I knew I had to go back to work, but I left my flight to the US to the last minute. Our first three shows were at the Grande Ballroom, Detroit, where we had played the previous July. Joe Cocker and the Grease Band were supporting us, and I loved watching them play. It was also a chance to catch up once again with my art-school buddy and mentor Tom Wright, who was still managing the Grande.

Every night our soundman Bob Pridden and I hung out with Tom Wright, who had heard
Tommy
and gave me his unexpurgated critique. ‘Pete!’ he giggled, waving a bottle of J&B at me. ‘An opera. Man! A fucking opera. What were you thinking?’ A few minutes later looked at me earnestly, his eyes boring into mine. ‘Acid Queen … man! Who was she? Where is she?’

The Who moved on to Boston, to Don Law’s Boston Tea Party venue, which offered an eclectic mix of rock and jazz artists. Roland Kirk was the support act for three nights. (The following year he would add ‘Rahsaan’ to his name, after hearing it in a dream.) I was a huge fan, and a year earlier, wanting to share my passion, I had taken Karen and a couple of friends to see him play in London at Ronnie Scott’s Jazz Club. We sat at a great table to the left of the stage, near the front, while Roland Kirk stormed his way through the most extraordinary feats of musicianship, dazzling jazz and showmanship. His gimmick was to play two or three instruments at once. We were astounded by him.

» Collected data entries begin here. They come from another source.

DFT results

RPBE//rev-vdW-DF2 gives the SiH2* ⟶ SiH* + H* dissociation on the mixed Ru/Si-terminated (110) facet of RuSi (CsCl type) an Ea from the adsorbed reactant of 0.57 eV.
RPBE//r2SCAN+rVV10 predicts that initially bare Si0.5Ge0.5(100), with buckled dimers (p(2×2)), after adsorbing 9.8 Br per nm² (periodic surface cell, 1.23 nm² in area) (remark: a rebuilt layer, which a real surface needn't reach; one random arrangement of the alloy; r2SCAN+rVV10 missed its lab check on level shifts) has a change in vacuum level on surface modification, aligned to the potential in the slab interior of 0.19 eV.
r2SCAN-D4//rev-vdW-DF2 predicts that solid C2H10BN (SMILES [BH3-][NH+](C)C) (molecular solid, P21/c, 4 f.u. per primitive cell) (remark: the same calculation in rev-vdW-DF2 missed its lab check on differences between like compounds) has a sublimation energy at 0 K without ZPE of 77.2 kJ mol⁻¹, a Δ_subH at 298 K of 71.8 kJ mol⁻¹ and a static sublimation energy (D4 dispersion term only) of 21.2 kJ mol⁻¹.
r2SCAN on HSE06 geometries gives substitutional Zn complexed with interstitial C in diamond cubic Si (space group Fd-3m, No. 227) (charge -1, spin 1/2, about C2v symmetry, nucleus: Si with 4 Si at 2.37 to 2.46 Å, 3.84 Å from the atom with the most spin, mean of 2 alike) (remark: a lower, rearranged state exists; the isotropic part lacks core polarization) an A_iso(²⁹Si) of 5.31 MHz and a ²⁹Si anisotropic HFCC A_aniso (A∥ = A_iso + 2A_aniso) of 0.05 MHz.
LAK on r2SCAN geometries gives the Fd-3m germanium host with indium impurities at 3.12% occupancy of the Ge site (1.4×10²¹ cm⁻³) (non-SOC calculation, ordered array of neutral impurities, host at its undoped r2SCAN lattice constants, conduction band edge defined at L) (remark: not checked against measurements) a conduction band edge shift ΔEc on doping (lowest split level) of 0.047 eV, a CB-edge spectral weight in the lowest split level of 72 %, an E(2nd-lowest split CBM level, doped) − E_CBM(undoped) of 0.369 eV and an unfolded spectral weight of the second-lowest component of the split conduction band minimum of 17 %.
PBEsol on r2SCAN+rVV10 geometries gives a perovskite cell of 8 SrHfO3 units with 4 of its strontium atoms replaced by barium (one SQS supercell at zero stress, Pmm2 symmetry, apc ≤ bpc ≤ cpc) (remark: this method missed its lab check) an optical dielectric constant along the a axis of 4.57, a high-frequency relative permittivity ε∞ in the b direction of 4.57 and a clamped-ion dielectric constant in the c direction of 4.63.
r2SCAN-D4//ωB97X-D3(BJ) predicts that the gas-phase dissociative electron attachment e⁻ + SiMe(OH)2 → Si(OH)2 + CH3⁻ (remark: not checked against measurements) has a thermochemical threshold at 0 K of 1.96 eV.
DD-r2SCAN gives a Ga-on-N antisite defect in hexagonal GaN (μ_tot(q = +2) = 2 μB, μ_tot(q = +1) = 3 μB) a trap level Et − Ev (2+/+) of 1.32 eV and a trap depth Ec − Et (2+/+) of 2.37 eV.
DD-RSH-CAM predicts that Zr on Hf's site in monoclinic HfO2 (space group P21/c) (remark: this charge state isn't settled) has a nearest-neighbour Zr–O distance, charge state +2 of 2.04 Å, a Δr(Zr) from the lattice site, q = +2 of 0.21 Å, a nearest-neighbour Zr–O distance, charge state 0 of 2.03 Å, a Δr(Zr) from the lattice site, q = 0 of 0.01 Å, a nearest-neighbour Zr–O distance, charge state -1 of 2.11 Å and a Δr(Zr) from the lattice site, q = -1 of 0.07 Å.
r2SCAN+rVV10 gives Cu_n (n = 2) on an α-cristobalite SiO2(101) slab with 4.9 surface Si-H bonds per nm² (lowest-lying isomer found, unreacted with the support) (remark: this method missed its lab check) a binding energy per atom relative to isolated adatoms (positive = bound) of 1.32 eV, an energy to remove one atom from the cluster as an isolated adatom of 2.64 eV, a formation energy per atom relative to the bulk metal of 2.46 eV and an Eb/n relative to isolated gas-phase atoms (positive = bound) of 1.67 eV.
HSE06-D3(BJ) on r2SCAN+rVV10 geometries predicts that one He atom on free-standing monolayer 1H-MoS2 with one Mo vacancy (at the top of the permeation barrier) has a calculated band gap at Γ for a periodic sheet of 80 atoms of 1.04 eV.
scalar-relativistic r2SCAN predicts that a two-atom system of uncharged P and Ge in free space (lowest electronic state found, head-on collision, vs. center-of-mass energy) (remark: not checked against measurements) has a minimum internuclear distance at a collision energy of 1000 eV of 0.4915 Å and a minimum internuclear distance at a collision energy of 3000 eV of 0.3252 Å.
HSE06 ΔSCF on r2SCAN geometries predicts that an O atom (of a hydroxyl; neighbours Zn at 2.02 Å (which has 4 O), In at 2.29 Å (6 O), Zn at 2.32 Å (5 O); H at 0.970 Å; 0.97 Å from the defect) at interstitial H (charge +1; as a hydroxyl; nearest metals Zn at 2.3 Å, Zn at 2.6 Å, Zn at 2.7 Å, In at 2.8 Å and In at 2.8 Å) in amorphous In-Ga-Zn-O (In:Ga:Zn = 4:2:3) (remark: a learned potential made the glass; without the cell's charged background, about 0.2 eV higher per unit of positive charge) has a ΔBE(O 1s) relative to the O mean in the defect-free film of 1.76 eV.
PBE0-D3(BJ) predicts that the gas-phase reaction TiCp(NMe2)3 + SiH4 → TiCpH(NMe2)2 + SiH3(NMe2) (remark: not checked against measurements; a lower saddle may have been missed) has a one-step enthalpic barrier at 298 K, measured from the isolated reactants of 74.5 kJ mol⁻¹ and an activation entropy at 298 K and 1 bar for a single step, relative to separated reactants of -181 J/(mol K).
r2SCAN+rVV10 predicts that Ag_6/InP(110) (clean surface) (lowest-lying isomer found, unreacted with the support) (remark: this method missed its lab check; a larger cell may hold a lower, longer shape) has a binding energy per atom relative to isolated adatoms (positive = bound) of 0.50 eV, a formation energy per atom relative to the bulk metal of 0.72 eV, an Eb/n relative to isolated gas-phase atoms (positive = bound) of 2.45 eV, an E_frag (4 + 2 atoms, fragments adsorbed) of -0.20 eV and an E_frag (3 + 3 atoms, fragments adsorbed) of 0.47 eV.
HSE06 on r2SCAN geometries gives an O atom (bonded to 1 In and 4 Zn; 2.92 Å from the defect) at an O vacancy holding two H (charge 0; as two H on metals; the missing O was bonded to 1 In and 3 Zn; nearest metals Zn at 2.1 Å, Zn at 2.1 Å, Zn at 2.3 Å, In at 2.3 Å and Zn at 3.2 Å) in amorphous In-Zn oxide (In:Zn = 1:3) (remark: such values missed their lab check; a learned potential made the glass) a C_Q (e²qQ/h) of ¹⁷O of 1.62 MHz.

After forty-five minutes Kirk seemed to get bored and told his band, which included bassist Malcolm Cecil, who had lectured so brilliantly at Ealing, to go get a drink while he made his way to the piano. Roland’s noodling was wonderful – he had a two-fingered, two-fisted approach reminiscent of Duke Ellington in a playful mood. At one point I whispered into Karen’s ear, ‘I love this, but I’ll be glad when he picks up his horn again.’ He turned and glared in my direction. He’d heard me! I don’t really know how; being blind his hearing must have been highly acute, but I really was whispering.

‘Sorry,
Roland
,’ I shouted, saying his first name in the arch-cockney manner we all used at Ronnie’s to speak about him. He scoffed, then got up from the piano and walked back to the middle of the stage where he stuffed six different instruments into his mouth and played while singing at the same time. He looked over at me a few times, as if to make sure I was getting enough horn.

After we had performed
Tommy
, I stood exhausted in the dressing room as Roland Kirk pushed his way in shouting, ‘Where’s that little white motherfucking dude that wrote the thing about the deaf, dumb and blind kid?’ I stayed quiet, but he heard me breathing, came over to me and gave me a hug.

‘You don’t know what it’s like man, but you gave us blind folk our own opera thing at last! But I ain’t dumb, and I ain’t deaf.’

‘Sorry,
Roland
,’ I said, in arch-cockney.

‘Damn!’ Roland turned on me again, scowling in mock-anger. ‘You’re that white motherfucker who wanted me to stop playing the piano at Ronnie’s last year!’ I got another hug, this one more of a crush, but he sat backstage to listen to
Tommy
all three nights we played it that week.

Roland Kirk taught me that when musicians pay respects they don’t always do it with claps and hugs or fan letters. Sometimes they merely listen. If they happen to be blind, they listen with acuity.

 

Bringing
Tommy
to New York, our spiritual home in the USA, was an emotional leap for us, but by this time I was starting to feel confident, if not a little cocky. In early 1969 I approached performing as I always did: a hard-working professional musician with a mission: get to the stage, do my job, go home. No encore.

I had become frustrated with the generally disorganised, experimental nature of pop shows in the late Sixties. Many promoters were straight out of college and had learned their craft in the cocoon of the student union. Behind the psychedelic posters and hippy atmosphere, the way these new young people operated created chaos – except where money was concerned. They were the emergent hippy businessmen of the future, like Richard Branson and Harvey Goldsmith. Despite my irritation I never felt violently angry, at least not with those who ran this new business I was in.